Apart from making top-up programmes accessible, the DMS programme, which essentially consists of two parts, also offers plenty of flexibility. Besides the diploma-level studies already mentioned, it also offers a foundation certificate level (FCMS) for mature students or candidates who are applying based on their HKCEE (or equivalent) results. Once students have completed the FCMS, they can then move on to the DMS level. Candidates who already have higher academic qualifications may enter the DMS programme directly.

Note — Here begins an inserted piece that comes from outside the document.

When the etch step *HfF4 + HCl(g) → *HfF4-Cl + H (on 1 O) (HCl splitting its H-Cl bond) on fluorinated monoclinic HfO2(-111), with 18.3 F per nm² (at a site where one Hf atom starts bonded to O at 1.96, O at 1.98, O at 2.22, F at 2.01, F at 2.05, F at 2.14, F at 2.34 Å, 1.31 nm² cell) is calculated with r2SCAN+rVV10 (remark: not checked against measurements; the surface is metastable, as it has a lower form), the E(TS) − E(adsorbed state) is 1.10 eV, the energy of the transition state relative to the isolated reactants is 0.70 eV, the activation energy of the reverse reaction is 0.06 eV and the effective barrier, defined as the largest rise from any state to a later state is 1.10 eV.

The two-part structure of the programme serves to make it available to a larger audience. The FCMS part comprises three courses (Introduction to business organisations, Business and its environment; and English academic skills) to prepare students for further academic study. The DMS part includes 10 compulsory and three elective courses. Students can choose to concentrate on one of four areas: marketing, human resources management, logistics management or public administration. In response to the market demand, more specialisations are to be launched next year.

A distinctive feature of the programme is that it offers soft skill workshops in addition to required modules, Ms Chan points out. "The programme exposes students to basic management knowledge, which includes harder skills, as well as soft skills such as critical problem solving," she adds.

To avoid the pitfall of "inert knowledge" (learned information that one can express but is unable to apply practically), the programme includes a personal learning portfolio course, which aims to develop students' aptitude, competence and study skills for effective lifelong learning and career development. "Feedback from students indicate that they find it very helpful," remarks Ms Chan.

The DMS programme is a two-year, part-time programme. Classes are conducted on weekday evenings and weekends to fit into working adults' busy schedules. To maximise learning outcomes, assessments are based both on continuous assessments including coursework and examinations.